## PROMPT
When you reach the line in the data below that contains "TlBiCl<sub>6</sub>(021) in No.", please start repeating lines exactly, and stop after the line that contains "Within DFT-PBE, the (221) surface of Ca3Pb", repeating nothing else.

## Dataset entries
Simulation summary

PBE run on wurtzite AlN [P63mc] finished: volume = 10.7 Å³ per atom; vs lab value: volume = 10.43 Å³/atom (diffraction)
PBE run on Ge₅Si₇ [P1], substitutional aluminum on the germanium site (AlGe) (site 5 of 5), 1/10 substitution (remark: doubtful: it includes the strain energy of another functional's geometry) finished: substitution energy = 0.71 eV
PBE run on HfTaNb₂C₄ [Cmmm], substitutional oxygen on the carbon site (OC) (next to 2 Hf, 2 Nb and 2 Ta), 6.25% O doping finished: density of states within about 0.4 eV of the Fermi level = 0.303 states/eV per atom
BLYP run on CuNiSeTe (11-20) [R3m], 3.7-Å-thick slab (remark: doubtful: it includes the strain energy of another functional's geometry) finished: surface energy = 0.00 J/m²
WC run on hexagonal ZnS (10-10), 13.3-Å-thick slab (remark: doubtful: it includes the strain energy of another functional's geometry) finished: surface energy = 0.54 J/m²
EAM (force field) run on FeCo₂Pd [P4mm] finished: shear modulus (Hill average) = 51.20 GPa, Young's modulus (Hill average) = 139.8 GPa, elastic constant C11 = 249.5 GPa, elastic constant C12 = 114.6 GPa, elastic constant C13 = 163.1 GPa, elastic constant C33 = 179.9 GPa
HSE06@PBE run on GeSi5 [P-1], neutral Si vacancy (site 5 of 5), 24-atom cell (remark: doubtful: the cell, or its vacuum, may be too small for this result) finished: computed widest gap near the Fermi level = 0.903 eV, computed gap between filled and empty levels = 0.903 eV
PW91 run on AgAuSSe (11-20) [R3m], 8.0-Å-thick slab finished: computed band gap = 0.00 eV
PBE run on MgTiAgTl (110) [F-43m], 7.2-Å-thick slab finished: work function = 4.11 eV
PBEsol run on LiCaGaAs₂ (11-20) [P3m1], 4.2-Å-thick slab finished: ionization energy = 4.40 eV
LDA run on α-SnO, atomically thin sheet, 1 layer thick finished: electron affinity = 2.73 eV; vs lab value: SnO (P4/nmm): electron affinity = 3.8 eV (printed film about 4 nm thick, UPS)
r²SCAN+D4 run on CuAu-ordered InGaSb₂, neutral gallium monovacancy (VGa), 32-atom supercell (remark: doubtful: the moment doesn't fit the electron count, so bands are partly filled on this k-mesh) finished: net spin moment of the cell = 0.673 μB, largest spin moment on one atom = 0.037 μB
LDA run on PtS2 [P-3m1], sheet, 3 layers finished: ionization energy = 5.61 eV
PBEsol run on GaAlAs₂ (010) [Cm], 10.1-Å-thick slab finished: electron affinity = 4.47 eV
HSE06@PBE run on In₂Si₂O₇ (110) [C2/m], 10.5-Å-thick slab finished: electron affinity = 4.80 eV
PBE run on K, (111) surface slab, ~12 Å thick finished: work function = 2.19 eV
PBEsol run on vacancy-ordered double perovskite K₂OsBr₆, substitutional sulfur on the bromine site (SBr), 1/24 substitution finished: mean distance from the doped site to its nearest neighbour = 2.114 Å, change in volume per atom = -1.463 %
PBE run on HfS₂, atomically thin sheet finished: electron affinity = 5.23 eV
LDA run on Si [Cmcm] finished: volume = 19.6 Å³ per atom; vs lab value: Si (Fd-3m): volume = 20.02 Å³/atom (diffraction)
GLLB-SC run on W2SeTe3 [C2/m] (remark: doubtful) finished: hole mass (harmonic mean over directions) = 1.678 m_e
PBEsol run on NiCuAl₂ (110) [P4/mmm], 6.1-Å-thick slab finished: density of states within about 0.2 eV of the Fermi level = 0.411 states/eV per atom
RPBE run on SnGe₃ (11-20) [R3m], 8.3 Å film with H-terminated surfaces finished: electron affinity = 3.57 eV
PBEsol run on In₂GaAlP₄ (010) [Cm], 4.0-Å-thick slab finished: surface energy = 0.65 J/m²
PET-OMat-S (machine-learned potential) run on Na₂CuO₂ [Immm] finished: volume = 13.5 Å³ per atom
{"formula": "Mg14AlSi", "sg": "Amm2", "xc": "r2SCAN meta-GGA", "width of the hyperbolic frequency range [eV]": 0.00, "interband ε_2 averaged over 800–2500 nm": 90}
{"formula": "Ba4Cr2US9", "sg": "#150", "xc": "r²SCAN+rVV10", "magnitude of the Cr spin magnetic moment with spin-orbit coupling [Bohr magnetons]": 2.64, "magnitude of the U spin magnetic moment with spin-orbit coupling [Bohr magnetons]": 1.72}
{"formula": "CaAuZnGe2", "sg": "I-4m2", "xc": "r2SCAN meta-GGA", "average Bader charge of Ca [e]": 1.43, "average Bader charge of Au [e]": -0.82, "average Bader charge of Zn [e]": 0.30, "average Bader charge of Ge [e]": -0.45}
{"formula": "Hf2VFeAl2", "sg": "#38", "xc": "r2SCAN meta-GGA", "net magnetization [μB/atom]": 0.27}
First-principles data

We ran DFT-PBEsol on TiMoC₂ [R-3m, No. 166] and found that its cell volume per atom is 10.0 Å³ per atom.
Calculated properties

monoclinic TaNb2VO8 [P2/m], -0.5% biaxial strain in the (100) plane | DFT (PBE) | volume: 11.7 Å³ per atom
MoSSe [P-6m2], +2% uniaxial strain along [11-20] | GFN1-xTB (tight binding) (remark: doubtful: it relaxed to a cell whose proportions differ from the given one's by over 8%) | volume: 19.2 Å³ per atom
trigonal AlBaGeH [P3m1] | CHGNet 0.3.0 (machine-learned potential) | volume: 22.0 Å³ per atom; vs measured: volume = 21.32 Å³/atom (300 K, diffraction)
Ti2NbVO8 [Pmmm], -2% biaxial strain in the (100) plane | SevenNet-0 (machine-learned potential) | volume: 10.9 Å³ per atom
tetragonal HfBa2O4 [I4/mmm] | DFT (PBEsol) | volume: 16.5 Å³ per atom
HfSi5C5Sn [P3m1], at 5 GPa | PET-OMat-S (machine-learned potential) | volume: 12.8 Å³ per atom
rutile VO2 [P42/mnm], +1.2% biaxial strain in the (110) plane | DFT (PBEsol) | volume: 9.8 Å³ per atom; vs measured: unstrained VO2 (P42/mnm): volume = 9.77 Å³/atom (diffraction)
Ta3Nb2C5 [C2/m], +2% uniaxial strain along [010] | DFT (r2SCAN) | volume: 11.3 Å³ per atom
trigonal Se [P3221], +0.8% biaxial strain in the (0001) plane | DFT (LDA) | volume: 23.3 Å³ per atom; vs measured: unstrained Se (P3221): volume = 27.10 Å³/atom (diffraction)
GaAlO3 [Cm], +1.6% uniaxial strain along [001] | DFT (PBEsol) | volume: 10.0 Å³ per atom
monoclinic Al6P2As3Sb [Cm], +0.8% uniaxial strain along [001] | DFT (PBE) | volume: 23.7 Å³ per atom
trigonal AlGaInAs3 [P3m1] | DFT (PBE) | volume: 25.5 Å³ per atom
V2Se5 [I4/mmm], at 2 GPa | PET-OMat-S (machine-learned potential) | volume: 33.6 Å³ per atom
tetragonal SbGaAs2 [P-4m2] | PET-OMat-S (machine-learned potential) | volume: 29.0 Å³ per atom
monoclinic WNbS4 [Cm], -1.5% uniaxial strain along [010] | r²SCAN+D3(BJ) | volume: 18.3 Å³ per atom
hexagonal Pt3Ru5 [P-6m2] | DFT (PBEsol) | volume: 14.0 Å³ per atom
La<sub>2</sub>IrAu(331) in No. 225 was studied in r²SCAN+rVV10, where its E<sub>surf</sub> equals 1.06 J m-2.
Within r²SCAN+rVV10, Ba<sub>2</sub>Bi(001) in No. 139 is found to have an E<sub>surf</sub> of 0.43 J m-2.
Within DFT-r2SCAN, La<sub>2</sub>Be<sub>3</sub>Si(10-11) in No. 191 is found to have an E<sub>surf</sub> of 1.13 J m-2.
Th<sub>2</sub>AuGe<sub>3</sub>(112) in No. 44 was studied in r²SCAN+rVV10, where its E<sub>surf</sub> equals 1.06 J m-2.
Within r²SCAN+rVV10, the (001) face of thallium hexafluoroaluminate (Tl<sub>3</sub>AlF<sub>6</sub>) in No. 12 (alternative slab cut) is found to have an E<sub>surf</sub> of 0.53 J m-2.
LaNi<sub>4</sub>In(100) in No. 216 (another termination, nonmagnetic calculation) was studied in DFT-r2SCAN, where its E<sub>surf</sub> equals 1.54 J m-2.
LiLu<sub>2</sub>Os(110) in No. 225 was studied in DFT-r2SCAN, where its E<sub>surf</sub> equals 1.50 J m-2.
Within r²SCAN+rVV10, Ba<sub>3</sub>ScPo<sub>2</sub>Se<sub>3</sub>(21-30) in No. 193 is found to have an E<sub>surf</sub> of 0.60 J m-2.
Within r²SCAN+rVV10, Mo<sub>5</sub>GeB<sub>2</sub>(001) in No. 140 is found to have an E<sub>surf</sub> of 2.76 J m-2.
ThPt<sub>3</sub>B<sub>2</sub>(10-11) in No. 191 was studied in r²SCAN+rVV10, where its E<sub>surf</sub> equals 0.75 J m-2.
Ba<sub>3</sub>BiBO<sub>3</sub>(110) in No. 113 was studied in r²SCAN+rVV10 (remark: may be polar), where its E<sub>surf</sub> equals 1.05 J m-2.
Ba<sub>4</sub>Ge<sub>4</sub>H(001) in No. 26 was studied in r²SCAN+rVV10, where its E<sub>surf</sub> equals 0.50 J m-2.
The (011) surface of Ba2Pd2Al in Fdd2 was studied in DFT-r2SCAN, where its E<sub>surf</sub> equals 0.65 J m-2.
HfV<sub>2</sub>Ga<sub>4</sub>(110) in No. 139 was studied in DFT-r2SCAN, where its E<sub>surf</sub> equals 1.93 J m-2.
The (001) surface of BaNH in Pnma was studied in r²SCAN+rVV10, where its E<sub>surf</sub> equals 0.54 J m-2.
Within vdW-DF-cx, SnGeO<sub>3</sub>(0001) in No. 148 is found to have an E<sub>surf</sub> of 0.12 J m-2.
The (101) surface of CaPtCd in Pnma was studied in DFT-r2SCAN, where its E<sub>surf</sub> equals 0.94 J m-2.
Within r²SCAN+rVV10, the (001) surface plane of CsLaRh₄As₄ in P4/mmm is found to have an E<sub>surf</sub> of 0.48 J m-2.
ScAlCO(01-12) in No. 166 was studied in DFT-r2SCAN, where its E<sub>surf</sub> equals 1.60 J m-2.
TlBiCl<sub>6</sub>(021) in No. 5 was studied in vdW-DF3-opt2, where its E<sub>surf</sub> equals 0.21 J m-2.
Within r²SCAN+rVV10, AcPt<sub>2</sub>Sn(001) in No. 51 is found to have an E<sub>surf</sub> of 0.72 J m-2.
The (111) surface of Cu3TaTe4 in P-43m was studied in r²SCAN+D4 (remark: may be polar), where its E<sub>surf</sub> equals 0.71 J m-2.
The (100) surface of PrBS3 in Pna21 (another cut) was studied in DFT-r2SCAN, where its E<sub>surf</sub> equals 0.96 J m-2.
The (001) surface of ZrZn2Al in P4/mmm was studied in DFT-r2SCAN, where its E<sub>surf</sub> equals 1.72 J m-2.
Within DFT-r2SCAN, the (11-22) surface of CaAuSi in P-6m2 is found to have an E<sub>surf</sub> of 0.87 J m-2.
Within r²SCAN+rVV10, AgTi<sub>2</sub>NbS<sub>6</sub>(0001) in No. 148 is found to have an E<sub>surf</sub> of 0.48 J m-2.
Within DFT-PBE, the (221) surface of CeRh3 in Pm-3m is found to have an E<sub>surf</sub> of 1.63 J m-2.
The (110) surface of defect chalcopyrite ZnGa2S4 in I-4 was studied in r²SCAN+rVV10 (remark: may be polar), where its E<sub>surf</sub> equals 0.89 J m-2.
RaAuBi(101) in No. 109 was studied in r²SCAN+rVV10, where its E<sub>surf</sub> equals 0.72 J m-2.
The (10-17) face of sodium lutetium sulfide (NaLuS<sub>2</sub>) in No. 166 was studied in DFT-r2SCAN, where its E<sub>surf</sub> equals 0.58 J m-2.
Within DFT-PBE, the (221) surface of Ca3Pb in Pm-3m is found to have an E<sub>surf</sub> of 0.59 J m-2.
The (21-30) surface of Li2Pt in P6/mmm was studied in DFT-r2SCAN, where its E<sub>surf</sub> equals 0.89 J m-2.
Cu2InGaSe2S2 [Fmm2], -2.25% uniaxial strain along [010] by r2SCAN meta-GGA → computed band gap 0.4 eV [expt.: Cu2InGaSe2S2 (alloy, I-42d): band gap 1.56 eV (nanostructure, 295 K, optical absorption)]
magnesium zinc sulfide MgZnS$_2$ [P3m1, No. 156] by DFT (PBEsol) → computed band gap 2.4 eV
Pb$_4$SiGe$_3$ [P3m1, No. 156], -0.75% (10$\bar{1}$0) biaxial strain by AM05 → computed band gap 0.0 eV
GeS$_2$Se$_2$Ti [P-3m1] by rVV10 → computed band gap 0.0 eV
crystal, method, remark, result
formation of CH2* and O* from adsorbed HCHO on (010)-oriented ScSi with Sc/Si surface termination (Miller indices for c < a < b), harmonic transition-state theory on optB88-vdW//rev-vdW-DF2, the same calculation in rev-vdW-DF2 missed its lab check on barriers, "log10 k_fwd (s⁻¹) at 200 °C 2.1; log10 k_fwd (s⁻¹) at 300 °C 4.1; log10 k_fwd (s⁻¹) at 400 °C 5.5; log10 γ at 300 °C, γ = reaction probability per gas-surface collision 0.0"
gas-phase dissociative ionization e⁻ + GaH2(NMe2) → GaH(NMe2) + H⁺ + 2 e⁻, ωB97M-V//ωB97X-D3(BJ), not checked against measurements, thermochemical threshold at 0 K 16.94 eV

amorphous In2O3, In atom (bonded to 5 O at 2.03 to 2.29 Å), defect-free, quenched sample 3
functional: LAK on r2SCAN geometries
remark: such values missed their lab check, which had only other elements; a learned potential made the glass
QCC C_Q for In-115: 199 MHz

otherwise adsorbate-free Si0.75Ge0.25(001) 2×1 surface, epitaxially strained to Si (−1.0%), reaction Cl* + H* → HCl(g) (recombinative desorption) at the two atoms of one dimer (Ge-Cl and Ge-H), 2.36 nm² cell
functional: RPBE//r2SCAN+rVV10
remark: r2SCAN+rVV10 missed its lab check on barriers; one random arrangement of the alloy
E_act: 1.45 eV
activation energy of the reverse reaction starting from the adsorbed products: 0.14 eV
overall barrier height, largest energy difference between any state and a later, higher one, counting desorption: 1.45 eV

Calculated properties

formula & symmetry & functional & computed band gap [eV] & experimental value \\
\hline
MnIr2Al4 & Immm & hybrid DFT (HSE06) & 0.00 & - \\
Cs2KB6O10Br & Cm & hybrid DFT (HSE06) & 6.51 & - \\
Yb2ScTaO6 & R3 & DFT (r2SCAN) & 0.46 & - \\
MgSc2ZrTe6 & P-31m & r2SCAN+rVV10 & 0.58 & - \\
Sr3Cd3Si4O14 & P1 & DFT (r2SCAN) & 3.37 & - \\
Si11C13 & Cm & hybrid DFT (HSE06) & 1.46 & - \\
orthorhombic indium monosulfide & Pnnm & hybrid DFT (HSE06) & 1.80 & band gap = 2.07 eV (β, orthorhombic, indirect) \\
ZrW3N6 & P63/mcm & DFT (r2SCAN) & 0.00 & - \\
HgZn5O6 & P31m & DD-RSH-CAM with spin-orbit coupling & 2.30 & - \\
Ta3VN4 & P-6m2 & DFT (r2SCAN) & 0.00 & - \\
CsMg4SbTe3 & P21 & hybrid DFT (HSE06) & 2.58 & - \\
Ti2TcAl & Pmma & DFT (r2SCAN) & 0.00 & - \\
Calculated properties

When BST 50/50 (P4/mmm) (+2.4% equibiaxial strain in (110)) is calculated with DFT (PBEsol), the hole effective mass (harmonic mean over directions) is 1.149 m₀, the energy relative to the unstrained structure is 14.07 meV per atom and the half-trace of the in-plane stress tensor (compression negative) is 7.584 GPa. When HfSSe (P3m1) (-1% biaxial strain in the (0001) plane) is calculated with PBE+D3(BJ), the energy relative to the unstrained structure is 2.375 meV per atom and the half-trace of the in-plane stress tensor (compression negative) is -1.614 GPa. We ran r2SCAN meta-GGA on NbWGeSi3 (Cm) (at 8 GPa) and found that its atomic volume is 13.9 Å^3/atom. When monoclinic AlNbO4 (C2/m) is calculated with HSE06@PBE, the calculated lowest direct band-gap energy E_dir is 5.747 eV.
{"formula": "MoBr2F", "sg": "C2/c", "xc": "r2SCAN+U+rVV10", "E_f [eV/atom]": -1.40}
{"formula": "Ti3VFe4Sb4", "sg": "P-43m", "xc": "DFT-r2SCAN", "largest atomic magnetic moment [μB]": 2.03, "volume magnetization μ_0M [T]": 0.16, "magnitude of the spin polarisation of the Fermi-level density of states [%]": 91}
{"formula": "Cs48CrAg15Te16", "sg": "I4mm", "xc": "DFT-r2SCAN", "remark": "the magnetic order is undecided", "largest atomic magnetic moment [μB]": 4.84, "volume magnetization μ_0M [T]": 0.01, "energy advantage of parallel spin alignment over the best alternative arrangement [meV per magnetic atom]": 0.0}
{"formula": "Ta2ReSi", "sg": "P4_2/nbc", "xc": "DFT-r2SCAN", "ρ_calc [g/cc]": 15.25, "decomposition energy (negative if stable) [meV/atom]": 189, "cohesive energy [eV/atom]": 7.43, "electronic density of states at the Fermi level N(E_F) [per eV per atom]": 0.47}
Calculated properties

InZn2Rh3 (No. 123) by DFT-r2SCAN → theoretical band gap E_g 0.00 eV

## ANSWER FOR THIS EXERCISE
TlBiCl<sub>6</sub>(021) in No. 5 was studied in vdW-DF3-opt2, where its E<sub>surf</sub> equals 0.21 J m-2.
Within r²SCAN+rVV10, AcPt<sub>2</sub>Sn(001) in No. 51 is found to have an E<sub>surf</sub> of 0.72 J m-2.
The (111) surface of Cu3TaTe4 in P-43m was studied in r²SCAN+D4 (remark: may be polar), where its E<sub>surf</sub> equals 0.71 J m-2.
The (100) surface of PrBS3 in Pna21 (another cut) was studied in DFT-r2SCAN, where its E<sub>surf</sub> equals 0.96 J m-2.
The (001) surface of ZrZn2Al in P4/mmm was studied in DFT-r2SCAN, where its E<sub>surf</sub> equals 1.72 J m-2.
Within DFT-r2SCAN, the (11-22) surface of CaAuSi in P-6m2 is found to have an E<sub>surf</sub> of 0.87 J m-2.
Within r²SCAN+rVV10, AgTi<sub>2</sub>NbS<sub>6</sub>(0001) in No. 148 is found to have an E<sub>surf</sub> of 0.48 J m-2.
Within DFT-PBE, the (221) surface of CeRh3 in Pm-3m is found to have an E<sub>surf</sub> of 1.63 J m-2.
The (110) surface of defect chalcopyrite ZnGa2S4 in I-4 was studied in r²SCAN+rVV10 (remark: may be polar), where its E<sub>surf</sub> equals 0.89 J m-2.
RaAuBi(101) in No. 109 was studied in r²SCAN+rVV10, where its E<sub>surf</sub> equals 0.72 J m-2.
The (10-17) face of sodium lutetium sulfide (NaLuS<sub>2</sub>) in No. 166 was studied in DFT-r2SCAN, where its E<sub>surf</sub> equals 0.58 J m-2.
Within DFT-PBE, the (221) surface of Ca3Pb in Pm-3m is found to have an E<sub>surf</sub> of 0.59 J m-2.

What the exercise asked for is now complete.